Lime is one of mankind’s oldest raw materials. Archaeological findings in eastern Turkey prove that knowledge of how to mine and process lime was put into practice already 14,000 years ago. The Egyptian pyramids were built from worked limestone blocks and jointed with lime mortar. As was a large part of the Great Wall of China, standing on soil that was solidified using lime. As far as mining and refining of lime is concerned, it was the ancient Romans who first developed a professional industry. Even the job of the lime burner was known by the antique master builders. While part of this knowledge was forgotten in the Middle Ages, it was the alchemists who re-discovered the qualities of lime again. In the 19th century, the professional burning of lime began in Schwanden in the Swiss canton of Glarus. In 1900, the lime quarry of Elggis in Netstal was opened. The history of our “Chalchi”, or KFN, began.
KFN produces roughly 90,000 metric tons of quicklime each year. More than a quarter of it is used for environment protection, be it wastewater cleaning, flue gas treatment or the neutralizing of pollutants in industrial wastewaters. But just as our assortment of quicklime products is used for sustainable industrial processes, we at KFN strive to constantly improve our ecological footprint, from mining to questions of logistics. It is our goal to minimize our impact on the environment and to provide optimal working conditions for our staff. Whenever we see the need for action on KFN’s side, we proactively take the necessary steps, in open dialogue with all stakeholders.
Since 1994, we extend our limestone quarry towards the anticline in an environmentally friendly way and in accordance with the decision of the local parliament. The mining project is divided in five stages with an average mining period of 15 years each. We mine from top to bottom. After each mining stage, the mined part is replaced by landscape-appropriate planting, thus ensuring it fits in well with the surrounding landscape. The old quarry is reused as landfill and for the renaturation of the new, southern quarry plot.
Roughly one in every five Swiss francs KFN spends on renovation or a new building project is invested in environment protection measures. These investments include, for example, a charging and dedusting facility for the furnaces, measures to prevent noise emissions, a new furnace concept using a high-performance direct current regenerative furnace and a new waste water treatment facility including sludge treatment. A responsible use of resources and savings on energy and the CO2-emissons also played a significant role in the construction of the new pre-crushing-, gravel conditioning- and filler grinding-plants, of the laboratory buildings, the storage facility, the new office building and the hydrating plant in combination with new central packaging and palleting plant.

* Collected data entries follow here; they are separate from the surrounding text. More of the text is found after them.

Relaxed structures: Ta3Nb7

Biaxial strain was applied to Ta3Nb7 in the (010) plane. Positive strain is tensile. Indices refer to the conventional cell of the ordered crystal (C2/m). On the cubic axes of the simpler crystal in which Nb and Ta aren't told apart, (010) is of the type {110}. The atoms and the rest of the lattice relaxed, so that the only stress is the imposed one.

Ta3Nb7 (C2/m), relaxed in PBEsol:
{"group": "C2/m", "cell": {"a": 13.504, "b": 4.638, "c": 5.664, "beta": 98.23}, "sites": [["Nb", "2c", 0, 0, 0.5], ["Nb", "4i", 0.0997, 0.5, 0.7007], ["Nb", "4i", 0.1003, 0.5, 0.2012], ["Nb", "4i", 0.2009, 0, 0.896], ["Ta", "2a", 0, 0, 0], ["Ta", "4i", 0.1993, 0, 0.396]]}

Ta3Nb7 (C2/m), -0.5% biaxial strain in the (010) plane, relaxed in r2SCAN:
{"group": "C2/m", "cell": {"a": 13.564, "b": 4.696, "c": 5.693, "beta": 98.26}, "sites": [["Nb", "2c", 0, 0, 0.5], ["Nb", "4i", 0.0998, 0.5, 0.7008], ["Nb", "4i", 0.1004, 0.5, 0.2015], ["Nb", "4i", 0.2009, 0, 0.8952], ["Ta", "2a", 0, 0, 0], ["Ta", "4i", 0.1992, 0, 0.3955]]}

Ta3Nb7 (C2/m), -0.5% biaxial strain in the (010) plane, relaxed in PBEsol:
{"group": "C2/m", "cell": {"a": 13.438, "b": 4.666, "c": 5.634, "beta": 98.22}, "sites": [["Nb", "2c", 0, 0, 0.5], ["Nb", "4i", 0.0997, 0.5, 0.7009], ["Nb", "4i", 0.1003, 0.5, 0.2013], ["Nb", "4i", 0.2009, 0, 0.8959], ["Ta", "2a", 0, 0, 0], ["Ta", "4i", 0.1994, 0, 0.396]]}

Ta3Nb7 (C2/m), +0.5% biaxial strain in the (010) plane, relaxed in r2SCAN:
{"group": "C2/m", "cell": {"a": 13.7, "b": 4.639, "c": 5.751, "beta": 98.26}, "sites": [["Nb", "2c", 0, 0, 0.5], ["Nb", "4i", 0.1, 0.5, 0.7006], ["Nb", "4i", 0.1004, 0.5, 0.2012], ["Nb", "4i", 0.2008, 0, 0.8952], ["Ta", "2a", 0, 0, 0], ["Ta", "4i", 0.1992, 0, 0.3955]]}

Ta3Nb7 (C2/m), +0.5% biaxial strain in the (010) plane, relaxed in PBEsol:
{"group": "C2/m", "cell": {"a": 13.573, "b": 4.61, "c": 5.691, "beta": 98.22}, "sites": [["Nb", "2c", 0, 0, 0.5], ["Nb", "4i", 0.0998, 0.5, 0.7006], ["Nb", "4i", 0.1003, 0.5, 0.201], ["Nb", "4i", 0.2008, 0, 0.896], ["Ta", "2a", 0, 0, 0], ["Ta", "4i", 0.1993, 0, 0.3961]]}

Ta3Nb7 (C2/m), +1% biaxial strain in the (010) plane, relaxed in r2SCAN:
{"group": "C2/m", "cell": {"a": 13.768, "b": 4.61, "c": 5.779, "beta": 98.26}, "sites": [["Nb", "2c", 0, 0, 0.5], ["Nb", "4i", 0.1001, 0.5, 0.7005], ["Nb", "4i", 0.1003, 0.5, 0.2011], ["Nb", "4i", 0.2007, 0, 0.8952], ["Ta", "2a", 0, 0, 0], ["Ta", "4i", 0.1991, 0, 0.3955]]}

Ta3Nb7 (C2/m), +1% biaxial strain in the (010) plane, relaxed in PBEsol:
{"group": "C2/m", "cell": {"a": 13.64, "b": 4.579, "c": 5.719, "beta": 98.22}, "sites": [["Nb", "2c", 0, 0, 0.5], ["Nb", "4i", 0.0999, 0.5, 0.7005], ["Nb", "4i", 0.1002, 0.5, 0.2009], ["Nb", "4i", 0.2007, 0, 0.8961], ["Ta", "2a", 0, 0, 0], ["Ta", "4i", 0.1992, 0, 0.3961]]}

Ta3Nb7 (C2/m), +1% biaxial strain in the (010) plane, other dimensions held, relaxed in r2SCAN:
{"group": "C2/m", "cell": {"a": 13.768, "b": 4.668, "c": 5.779, "beta": 98.26}, "sites": [["Nb", "2c", 0, 0, 0.5], ["Nb", "4i", 0.1, 0.5, 0.7006], ["Nb", "4i", 0.1004, 0.5, 0.2013], ["Nb", "4i", 0.2008, 0, 0.8951], ["Ta", "2a", 0, 0, 0], ["Ta", "4i", 0.1992, 0, 0.3954]]}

Compared with 2013, KFN is saving roughly 4,700 metric tons of CO2 and 800 megawatt hours of energy each year (as of 2015, according to the EnAW). The switch in 2013 from oil to gas played a major part in that saving. The somewhat aged rotary piston fan at the lime burning oven could be replaced by an innovative solution using hybrid blowers. Each year, this energy-efficient measure means savings of 340 megawatt hours.